(TASK ITEM):
Look through the blog post below about a software engineer's first experience with geospatial work. List every kind of place it names in its last sentence as something data is accessed through.

(EXERCISE PASSAGE):
------------------------------------------------------------

A Software Engineer’s First Experience with Geospatial: Data, Tooling, and STAC

07.20.2022

About a year ago, I started on a new project at Element 84 working with geospatial imagery. In this blog post, I will document some things I learned on my journey. My hope is these lessons learned will help encourage more generalist software engineers to start experimenting with geospatial data and tooling.

I had never worked with satellite imagery, and like other software engineering efforts I try to set up a local environment for testing. I asked my co-workers where to pull down some data to start looking at it. The first roadblock I hit was the data were quite large, so a local development environment was not always an ideal goal (more on this later). In fact, I learned simply finding where data is hosted can be challenging, then manually or programmatically accessing it through different webapps, portals, and data stores can be challenging as well.

------------------------------------------------------------

(PROVIDED MATERIAL):
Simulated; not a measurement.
{"formula": "MnSn2(BO3)2", "space_group": "C2/m", "property": "lattice thermal conductivity", "of": {"temperature_K": 600}, "method": {"name": "the phonons' Boltzmann equation with three-phonon, four-phonon and isotope scattering but none by spins, and wave-like tunnelling between branches, on forces from r²SCAN+U+rVV10", "program": "The DFT code, phono3py 4.13 and FourPhonon 1.3, with our own scripts for the force constants", "known_error": "In our test of r²SCAN+rVV10 near 300 K on 14 crystals of layers or chains, and none of molecules, it was typically a factor of 1.4 from the measured value, and mostly too high. None of those was a metal or a magnet, or held hydrogen."}, "notes": ["The crystal is taken as perfectly ordered, and any mixing of its elements on one kind of site, as in a solid solution, would usually lower the conductivity, and greatly if their masses differ widely.", "The conductivity is a mean over directions, for the perfect lattice as it is at 0 K, whether or not that survives to this temperature.", "The force constants were fitted to the forces in 64 randomly displaced supercells, with Born charges found by perturbation theory with PBEsol+U, on the crystal as relaxed in that, with a U of 3.9 eV on Mn.", "The strongest bonds set the cubic forces' share, which says little of a loosely held atom.", "The carriers' medians are weighted by the heat that each mode carries, and that of the free path needn't be the product of the other two. These medians follow whichever modes still carry the heat, so more scattering can raise them.", "Branches are counted from the lowest at each wavevector.", "The phonons' mesh has 630 wavevectors, and a listed mode's share of the heat is that of all its equivalent wavevectors together. The modes nearest Γ also stand for the longer waves that the mesh misses, so their shares, and those of the lowest frequencies, depend on the mesh.", "Tunnelling between branches is in the conductivity, and is left out of the shares of the heat and of the medians.", "An element's sites are numbered in the order in which the structure lists them.", "The heat capacity and the diffusivity too are the vibrations' alone.", "Wavevectors q are in the reciprocal axes of the conventional cell.", "The values leave out spin–orbit coupling.", "The remaining notes are on the crystal's structure and ground state.", "In our tests on oxides of divalent Mn or Ni, the gap in r²SCAN with a U was mostly too narrow, by up to 1.8 eV.", "r²SCAN+U+rVV10 can choose the wrong magnetic order, or give one to a crystal that really has none."], "caution": "Some of these results are doubtful; see the notes after them.", "structure": {"cell": {"a": 8.235, "b": 5.677, "c": 6.223, "beta": 96.29}, "sites": [["Mn", "2a", 0, 0, 0], ["Sn", "4i", 0.2966, 0, 0.6755], ["B", "4i", 0.4001, 0, 0.156], ["O", "4i", 0.2617, 0, 0.0133], ["O", "8j", -0.0186, 0.2952, 0.2271]], "relaxed_in": "r²SCAN+U+rVV10 (U = 1.7 eV on Mn)", "starting_structure": "a calculated one from the Alexandria database"}, "values": {"conductivity_W_per_m_K": 1.7, "conductivity_by_axis_W_per_m_K": {"a": null, "b": 2.2, "c": null}, "isotopically_pure_conductivity_W_per_m_K": 1.7, "conductivity_in_100_nm_grains_W_per_m_K": 1.5, "frequency_below_which_heat_is_carried_in_100_nm_grains_cm-1": {"50%": 47, "90%": 194}, "percent_of_heat_by_the_lowest_three_branches_in_100_nm_grains": 74, "lattice_thermal_diffusivity_mm2_per_s": 0.63, "isochoric_heat_capacity_MJ_per_m3_K": 2.75, "heat_carriers": {"median_free_path_nm": 11, "median_speed_km_per_s": 1.9, "median_lifetime_ps": 5.4, "percent_of_heat_capacity_that_carries_half_the_heat": 1.0}, "frequency_below_which_heat_is_carried_cm-1": {"50%": 44, "90%": 179}, "percent_of_heat_by_frequency_cm-1": {"0 to 25": 17, "25 to 50": 43, "50 to 75": 18, "75 to 100": 5, "100 to 125": 0, "125 to 150": 2, "150 to 175": 3, "175 to 200": 3, "200 to 225": 2, "225 to 250": 1, "over 250": 5}, "percent_of_heat_by_branch": {"1": 22, "2": 28, "3": 27, "4": 3, "5": 3, "6": 1, "7 to 33": 15}, "modes_that_carry_the_most_heat": [{"branch": 3, "at": "q = (0, 1/9, 1/7)", "equivalent_wavevectors": 4, "frequency_cm-1": 35, "speed_km_per_s": 4.2, "lifetime_ps": 10, "percent_of_heat": 3.7}, {"branch": 3, "at": "q = (0, 1/9, 0)", "equivalent_wavevectors": 2, "frequency_cm-1": 33, "speed_km_per_s": 4.6, "lifetime_ps": 14, "percent_of_heat": 3.0}, {"branch": 3, "at": "q = (1/5, 1/9, 0)", "equivalent_wavevectors": 4, "frequency_cm-1": 43, "speed_km_per_s": 3.9, "lifetime_ps": 8.8, "percent_of_heat": 2.8}, {"branch": 3, "at": "q = (1/5, 0, 0)", "equivalent_wavevectors": 2, "frequency_cm-1": 34, "speed_km_per_s": 4.1, "lifetime_ps": 9.3, "percent_of_heat": 2.2}, {"branch": 2, "at": "q = (1/5, 0, 0)", "equivalent_wavevectors": 2, "frequency_cm-1": 18, "speed_km_per_s": 2.3, "lifetime_ps": 25, "percent_of_heat": 1.8}, {"branch": 3, "at": "q = (1/5, 1/9, −1/7)", "equivalent_wavevectors": 4, "frequency_cm-1": 45, "speed_km_per_s": 3.5, "lifetime_ps": 7.3, "percent_of_heat": 1.8}, {"branch": 2, "at": "q = (0, 1/9, 0)", "equivalent_wavevectors": 2, "frequency_cm-1": 15, "speed_km_per_s": 2.2, "lifetime_ps": 35, "percent_of_heat": 1.8}, {"branch": 3, "at": "q = (1/5, 1/9, 1/7)", "equivalent_wavevectors": 4, "frequency_cm-1": 46, "speed_km_per_s": 3.5, "lifetime_ps": 7.1, "percent_of_heat": 1.6}], "heat_capacity_weighted_anharmonic_linewidth_percent_of_frequency": 6.0, "cubic_forces_at_classical_thermal_displacements_percent_of_harmonic": 21, "four_phonon_percent_of_heat_carrying_phonons_scattering": 15, "tunnelling_percent_of_conductivity": 19}, "ground_state": {"method": "r²SCAN+U+rVV10", "program": "dft", "energy_above_hull_meV_per_atom": 156, "magnetic_order": "antiferromagnetic"}, "notes_on_the_results": {"notes": ["The lowest value by direction isn't settled, since much of it is tunnelling between modes, which this method overestimates across weakly bound layers or chains. So only the highest counts as a value.", "The forces are those of the antiferromagnetic state that was calculated, at 0 K. Its spins then have less symmetry than the crystal, so the fit averages the force constants over their domains, and misses the harmonic forces by 0.9%. Heat that the spins carry is left out, and so is their scattering of phonons. That scattering would lower the lattice's part, above all where the spins are disordered. In our test at 300 K, MnF₂, MnO and MnTe, and NiO and Fe₂O₃ with a U, came out at 0.7 to 1.4 times their measured conductivities, but Cr₂O₃ at 3.4 times.", "The conductivity would be 15% higher without four-phonon scattering, and 1% lower in the relaxation-time approximation.", "Our own correction for the longest sound waves, which phono3py's mesh samples poorly, gives 11% of the conductivity.", "The grains' walls are taken to scatter every phonon. The conductivity in grains includes 0.33 W/(m K) of tunnelling, which was calculated again with the walls' scattering added to the modes' widths.", "Tunnelling isn't calculated again for the mean values without four-phonon scattering and with one isotope of each element, but is held at 0.33 W/(m K).", "By the fitted force constants, the lowest optical mode at Γ is 79 cm⁻¹, with 89% of its kinetic energy on Sn; and the lowest mode of the waves that double the cell, at q = (0, 0, 1/2), is 32 cm⁻¹, moving the atoms mostly along b, with 49% of its kinetic energy on Sn, 28% on O (17% on O2 and 11% on O1) and 16% on Mn. Under 40 cm⁻¹ the fit can be off by tens of cm⁻¹, and can hide a weak instability. A mode can be low because its atoms are heavy, so these shares needn't show which atom is held most loosely.", "At 600 K its phonons are strongly damped. Heat then also shifts their frequencies, which is left out, and can change the value by a third or more.", "A separate calculation of its harmonic spectrum, by frozen waves, found no imaginary mode at its own wavevectors.", "The remaining notes are on the crystal's structure and ground state.", "The crystal's relaxation moved far from the starting structure."]}, "run_times": {"this_property": ["Drawing of randomly displaced supercells: 2 s on 4 vCPUs (AMD EPYC).", "r²SCAN+U+rVV10 single point, 68 runs (spin-polarised): from 14 s (66 atoms, 2×2×2 k-mesh) to 1.8 min (110 atoms, 12 k-points) on 16 vCPUs, summing to 41 min.", "PBEsol+U single point (22 atoms, 40 k-points, spin-polarised): 15 s on 4 vCPUs (Intel Xeon).", "PBEsol+U relaxation, 2 runs (22 atoms, spin-polarised): 18 s (40 k-points, 10 steps) and 22 s (140 k-points, 2 steps) on 16 vCPUs (AMD EPYC).", "PBEsol+U single point with band energies, 3 runs (22 atoms, 140 k-points, spin-polarised): from 21 s (bands at 38 k-points) to 34 s (bands at 151 k-points) on 16 vCPUs, summing to 80 s.", "PBEsol+U DFPT permittivity and Born charges with their ground state (22 atoms, 60 k-points, further k-points of its own for the field's response, spin-polarised): 86 s on 16 vCPUs (AMD EPYC).", "phono3py and FourPhonon, phonon Boltzmann transport with three-phonon scattering and randomly sampled four-phonon processes, after a fit of force constants to given forces (11 atoms, 630 three-phonon q-points): 4.0 min on 16 vCPUs (AMD EPYC).", "Together these used 13 vCPU-hours."]}}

------------------------------------------------------------

(EXERCISE ANSWER):
- webapps
- portals
- data stores